Search code examples
multiple-instancessnakemake

How to write snakefile code that only runs in the first instance of possible multiple sub-instances


I want to be able to write code in my Snakefile that will only be executed upon the initial invocation of the Snakefile, and will not be executed if snakemake reruns the Snakefile as a sub-instance because I specified the -j option to use multiple cores. How can I do this?

I am not talking about workflow code, but python code in the snakefile that performs various tasks related to preparing to state the workflow rules.

I have several places where I want to do this, some because there is no need to do it multiple times and I want to speed up the snakefile by doing it only in the first initial invocation.
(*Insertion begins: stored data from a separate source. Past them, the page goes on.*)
Estimates from a network trained on simulations for materials that may not exist (not calculations).

ML-r2SCAN run on GaScNpO6 (No. 1), at T = 300 K finished: heat capacity weighted anharmonic linewidth percent of frequency = 2.4
ML-r2SCAN+rVV10 run on beta-YbLaS3, at T = 300 K finished: heat capacity weighted anharmonic linewidth percent of frequency = 1.8
ML-r2SCAN+U run on AlFeSc2O6 (No. 146), at T = 300 K finished: heat capacity weighted anharmonic linewidth percent of frequency = 1.6
ML-r2SCAN run on I3La (No. 223), at T = 300 K finished: heat capacity weighted anharmonic linewidth percent of frequency = 4.0
ML-r2SCAN run on AuNaSr2O4 (No. 217), at T = 300 K finished: heat capacity weighted anharmonic linewidth percent of frequency = 2.7
ML-r2SCAN+U run on MnVAs2O7 (C2), at 300 K finished: heat capacity weighted anharmonic linewidth percent of frequency = 5.4
ML-r2SCAN+rVV10 run on Th3Ba4Cs9 (No. 21), at T = 300 K finished: heat capacity weighted anharmonic linewidth percent of frequency = 4.1
ML-r2SCAN+U run on Ni2TlF6 (No. 227), at T = 300 K finished: heat capacity weighted anharmonic linewidth percent of frequency = 4.1
ML-r2SCAN+rVV10 run on Tl5As2P3Se5O15 (No. 89), at T = 300 K finished: heat capacity weighted anharmonic linewidth percent of frequency = 6.7
ML-r2SCAN run on V2CaSrO7 (No. 62), at T = 300 K finished: heat capacity weighted anharmonic linewidth percent of frequency = 5.7
ML-r2SCAN+rVV10 run on SnLa6Te5S6 (No. 161), at T = 300 K finished: heat capacity weighted anharmonic linewidth percent of frequency = 2.0
ML-r2SCAN+rVV10 run on ErCsGeO4 (No. 19), at T = 300 K finished: heat capacity weighted anharmonic linewidth percent of frequency = 2.3
ML-r2SCAN run on MnMg3Te4 (No. 215), at T = 300 K finished: heat capacity weighted anharmonic linewidth percent of frequency = 0.9
ML-r2SCAN run on AcSc3B4O12 (No. 15), at T = 300 K finished: heat capacity weighted anharmonic linewidth percent of frequency = 2.7
ML-r2SCAN+rVV10 run on PdMnO4 (C2/m), at 300 K finished: heat capacity weighted anharmonic linewidth percent of frequency = 0.4
ML-r2SCAN+rVV10 run on AcI3 (No. 176), at T = 300 K finished: heat capacity weighted anharmonic linewidth percent of frequency = 2.1
ML-r2SCAN run on MgZn2Ga4Pd2F24 (Cm), at 300 K finished: heat capacity weighted anharmonic linewidth percent of frequency = 3.7
ML-r2SCAN run on MgSi4C4 (No. 38), at T = 300 K finished: heat capacity weighted anharmonic linewidth percent of frequency = 0.4
ML-r2SCAN+U run on Ga2NiO4 (No. 91), at T = 300 K finished: heat capacity weighted anharmonic linewidth percent of frequency = 1.0
ML-r2SCAN run on Fe10In3La3O24 (No. 129), at T = 300 K finished: heat capacity weighted anharmonic linewidth percent of frequency = 2.8
ML-r2SCAN+U run on DyNiUO7H3 (No. 62), at T = 300 K finished: heat capacity weighted anharmonic linewidth percent of frequency = 3.8
ML-r2SCAN run on Li3Al(LaO3)2 (P21), at 300 K finished: heat capacity weighted anharmonic linewidth percent of frequency = 4.5
ML-r2SCAN+U run on SeF4 (I41/a), at 300 K finished: heat capacity weighted anharmonic linewidth percent of frequency = 7.6
ML-r2SCAN+U run on Ni2Cu2FeF12 (No. 173), at T = 300 K finished: heat capacity weighted anharmonic linewidth percent of frequency = 2.6
ML-r2SCAN+rVV10 run on KCeTmS4 (P21), at 300 K finished: heat capacity weighted anharmonic linewidth percent of frequency = 2.2
ML-r2SCAN run on YMgCu3Se4 (No. 1), at T = 300 K finished: heat capacity weighted anharmonic linewidth percent of frequency = 6.0
ML-r2SCAN+rVV10 run on Ga4CdP4S (No. 28), at T = 300 K finished: heat capacity weighted anharmonic linewidth percent of frequency = 0.6
ML-r2SCAN+U run on ZnFe7Si4O16 (P21/c), at 300 K finished: heat capacity weighted anharmonic linewidth percent of frequency = 2.3
ML-r2SCAN run on CuInO3 (No. 62), at T = 300 K finished: heat capacity weighted anharmonic linewidth percent of frequency = 1.6
ML-r2SCAN run on TiZnRbCsO4 (No. 82), at T = 300 K finished: heat capacity weighted anharmonic linewidth percent of frequency = 4.4
ML-r2SCAN+U run on MnNi3Hg3O8 (No. 166), at T = 300 K finished: heat capacity weighted anharmonic linewidth percent of frequency = 1.5
ML-r2SCAN run on Sr2SF2 (No. 139), at T = 300 K finished: heat capacity weighted anharmonic linewidth percent of frequency = 2.3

# ML estimates for real and hypothetical materials

* AgAlTeSe (Cc), at 300 K: ML-r2SCAN+rVV10 monoisotopic lattice thermal conductivity 0.93 W m⁻¹ K⁻¹
* Ra₄CaHf₅O₁₅ (R3̄m), at 300 K: ML-r2SCAN monoisotopic lattice thermal conductivity 4.3 W m⁻¹ K⁻¹
* CsSbO3 (P-421c), temperature: 300: ML-r2SCAN average lattice thermal conductivity κL at room temperature without isotope scattering (Boltzmann transport equation, r2SCAN) 1.10 W m⁻¹ K⁻¹
* KCdAs (P4/nmm), at 300 K: ML-r2SCAN+rVV10 monoisotopic lattice thermal conductivity 2.13 W m⁻¹ K⁻¹
* Ba₅Ra₅In₄Au₄O₂₀F₄ (P2₁/c), at 300 K: ML-r2SCAN monoisotopic lattice thermal conductivity 1.25 W m⁻¹ K⁻¹
* Y₂ScSmO₆ (P2₁/c), at 300 K: ML-r2SCAN monoisotopic lattice thermal conductivity 2.14 W m⁻¹ K⁻¹
* GaAlTeO6 (P42nm), temperature: 300: ML-r2SCAN average lattice thermal conductivity κL at room temperature without isotope scattering (Boltzmann transport equation, r2SCAN) 25.1 W m⁻¹ K⁻¹
* Sr₂TiF₇ (P2₁/c), at 300 K: ML-r2SCAN+U monoisotopic lattice thermal conductivity 1.53 W m⁻¹ K⁻¹
* Ni₃P₂Se₈ (P3̄m1), at 300 K: ML-r2SCAN+rVV10 monoisotopic lattice thermal conductivity 1.75 W m⁻¹ K⁻¹
* KV₆S₈ (P6̄): ML-r2SCAN average lattice thermal conductivity κL at room temperature without isotope scattering (Boltzmann transport equation, r2SCAN) 4.3 W m⁻¹ K⁻¹
* CdZnS2 (P3m1), at 300 K: ML-r2SCAN+rVV10 monoisotopic lattice thermal conductivity 11.0 W m⁻¹ K⁻¹
* Ho₂Hf₂O₇ (Fd3̄m): ML-r2SCAN average lattice thermal conductivity κL at room temperature without isotope scattering (Boltzmann transport equation, r2SCAN) 1.63 W m⁻¹ K⁻¹
* Ag2CdSiTe4 (I-42m): ML-r2SCAN+rVV10 average lattice thermal conductivity κL at room temperature without isotope scattering (Boltzmann transport equation, r2SCAN) 0.82 W m⁻¹ K⁻¹
* K₃NaBe₂F₈ (P3̄m1), at 300 K: ML-r2SCAN monoisotopic lattice thermal conductivity 1.22 W m⁻¹ K⁻¹
* Ba₄SeS₃ (Pmm2), temperature: 300: ML-r2SCAN+rVV10 average lattice thermal conductivity κL at room temperature without isotope scattering (Boltzmann transport equation, r2SCAN) 4.5 W m⁻¹ K⁻¹
* copper tungstate (CuWO₄) (C2/c), at 300 K: ML-r2SCAN+rVV10 monoisotopic lattice thermal conductivity 7.0 W m⁻¹ K⁻¹
* SrBi2SnS6 (R3), at 300 K: ML-r2SCAN+rVV10 monoisotopic lattice thermal conductivity 1.09 W m⁻¹ K⁻¹
* Be₄Si₃SnSb₆P₂ (P2/m): ML-r2SCAN average lattice thermal conductivity κL at room temperature without isotope scattering (Boltzmann transport equation, r2SCAN) 21.3 W m⁻¹ K⁻¹
* bismuth sulfide (Bi₂S₃) (R3̄m), at 300 K: ML-r2SCAN+rVV10 monoisotopic lattice thermal conductivity 2.70 W m⁻¹ K⁻¹
* Mn₂VO₃(PO₄) (Cm), at 300 K: ML-r2SCAN+U monoisotopic lattice thermal conductivity 2.69 W m⁻¹ K⁻¹
* InGa₂AlS₆ (P1̄), temperature: 300: ML-r2SCAN average lattice thermal conductivity κL at room temperature without isotope scattering (Boltzmann transport equation, r2SCAN) 3.4 W m⁻¹ K⁻¹
* Ba₁₀Hf₂Ti₃Se₂₅ (P4mm), at 300 K: ML-r2SCAN+rVV10 monoisotopic lattice thermal conductivity 0.84 W m⁻¹ K⁻¹
* HfTiSb₂O₈ (P1̄), at 300 K: ML-r2SCAN+U monoisotopic lattice thermal conductivity 3.5 W m⁻¹ K⁻¹
* Ag₂GaAlO₄ (C2/m), temperature: 300: ML-r2SCAN average lattice thermal conductivity κL at room temperature without isotope scattering (Boltzmann transport equation, r2SCAN) 26.1 W m⁻¹ K⁻¹
* PaCl₃ (Cmcm): ML-r2SCAN+rVV10 average lattice thermal conductivity κL at room temperature without isotope scattering (Boltzmann transport equation, r2SCAN) 3.4 W m⁻¹ K⁻¹
* Cu₃Ge₅P₆ (I4̄3m): ML-r2SCAN+rVV10 average lattice thermal conductivity κL at room temperature without isotope scattering (Boltzmann transport equation, r2SCAN) 1.02 W m⁻¹ K⁻¹
* Rb₂PtC₂ (P3̄m1), temperature: 300: ML-r2SCAN average lattice thermal conductivity κL at room temperature without isotope scattering (Boltzmann transport equation, r2SCAN) 7.0 W m⁻¹ K⁻¹
* KTlCu₆S₄ (Cmcm), at 300 K: ML-r2SCAN+rVV10 monoisotopic lattice thermal conductivity 0.67 W m⁻¹ K⁻¹
* LaNiB₃O₇ (Cmme), at 300 K: ML-r2SCAN+U monoisotopic lattice thermal conductivity 11.1 W m⁻¹ K⁻¹
* MgHfS₂ (P3m1), temperature: 300: ML-r2SCAN+rVV10 average lattice thermal conductivity κL at room temperature without isotope scattering (Boltzmann transport equation, r2SCAN) 15.8 W m⁻¹ K⁻¹
* calcium magnesium silicide (CaMgSi) (P2₁/m), temperature: 300: ML-r2SCAN+rVV10 average lattice thermal conductivity κL at room temperature without isotope scattering (Boltzmann transport equation, r2SCAN) 5.8 W m⁻¹ K⁻¹
* MgZn₄Se₅ (P3m1): ML-r2SCAN average lattice thermal conductivity κL at room temperature without isotope scattering (Boltzmann transport equation, r2SCAN) 12.9 W m⁻¹ K⁻¹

For example, one part of my snakefile code checks to see if certain pipeline include files (NOT input and output files of the actual pipeline) have been edited by the user, and if so, backs them up, and I don't want every sub-instance scanning dates on all these files and making a backup if necessary. In fact, race conditions exist where multiple instances try to back up the same file.


Solution

  • I found a way to do it.

    # Create Boolean variable isFirstInstance, True if this is the first snakemake
    # instance of a run of snakemake, False if it is nested sub-instance.
    #
    # This determines whether or not this is the first snakemake instance by creating
    # a unique file with each initial run of the snakefile, whose name is created
    # much as tempFile() creates files, but we don't use tempFile() because we don't
    # want to delete this file when any instance exits, only when the first instance
    # exits.  The file name includes the process group ID, which will be the same
    # for the first instance and for sub-instances.  The file contains one line, the
    # process ID of its creator.  If the file doesn't exist, it is created and we
    # set the variable isFirstInstance True to indicate that this is the first
    # instance of the pipeline.  If the file exists and the process ID it contains
    # matches the process ID of one of the parents of the current process, then the
    # current process is not the first instance of this pipeline invocation, and
    # so we set isFirstInstance False.  Two other aberrant situations can arise.
    # First, if the file exists and its contained process ID matches the process ID
    # of THIS process, we presume that the file was for some reason not deleted from
    # a previous run, and that run happened to have a process group ID and process
    # ID matching the current one, and so we assume we are first instance, and we
    # delete the file and recreate it so its date matches the current date.  Second,
    # if the file exists and DOES NOT contain the process IDs of one of our parents,
    # we make the same presumption of undeleted old file, and again delete the file,
    # then rewrite it with our process ID.
    ################################################################################
    
    # Create file name containing our process group ID in the name.
    initialInstancePIDfile = TMP_DIR + "/initialInstancePID." + str(os.getpgrp()) + ".tmp"
    
    # If file doesn't exist, this is first instance.  Create the file.
    myPID = str(os.getpid())
    if not os.path.exists(initialInstancePIDfile):
        f = open(initialInstancePIDfile, "wt")
        f.write(myPID)
        f.close()
        isFirstInstance = True
        #print("Instance file does not exist, created it:", initialInstancePIDfile, "and myPID =", myPID)
    else:
        # Otherwise, read the process ID from the file and see if it matches ours.
        f = open(initialInstancePIDfile, "rt")
        fPID = f.readlines(1)[0]
        f.close()
        if fPID == myPID:
            f = open(initialInstancePIDfile, "wt")
            f.write(myPID)
            f.close()
            isFirstInstance = True
            print("Instance file existed already, with our PID: ", myPID, " so we presumed it was a leftover and deleted and recreated it.")
        else:
            isFirstInstance = None
            # It doesn't match ours, does it match one of our parents?
            try:
                lastPID = None
                parentPID = myPID
                while parentPID != lastPID:
                    lastPID = parentPID
                    parentPID = str(psutil.Process(int(lastPID)).ppid())
                    #print("Parent ID is:", parentPID)
                    if parentPID == fPID:
                        isFirstInstance = False
                        #print("Instance file contains the PID of one of our parents:", fPID, initialInstancePIDfile, "and myPID =", myPID)
                        break
            except:
                pass
            # If it doesn't match a parent either, it is a leftover file from a
            # previous invocation.  Replace it with a new file.
            if isFirstInstance is None:
                f = open(initialInstancePIDfile, "wt")
                f.write(myPID)
                f.close()
                isFirstInstance = True
                print("Instance file existed already, with a PID:", fPID, "not matching ours:", myPID,
                    "or a parent, so we presumed it was a leftover and deleted and recreated it.")
    if isFirstInstance:
        print("Initial pipeline instance running.")
    else:
        print("Pipeline sub-instance running.")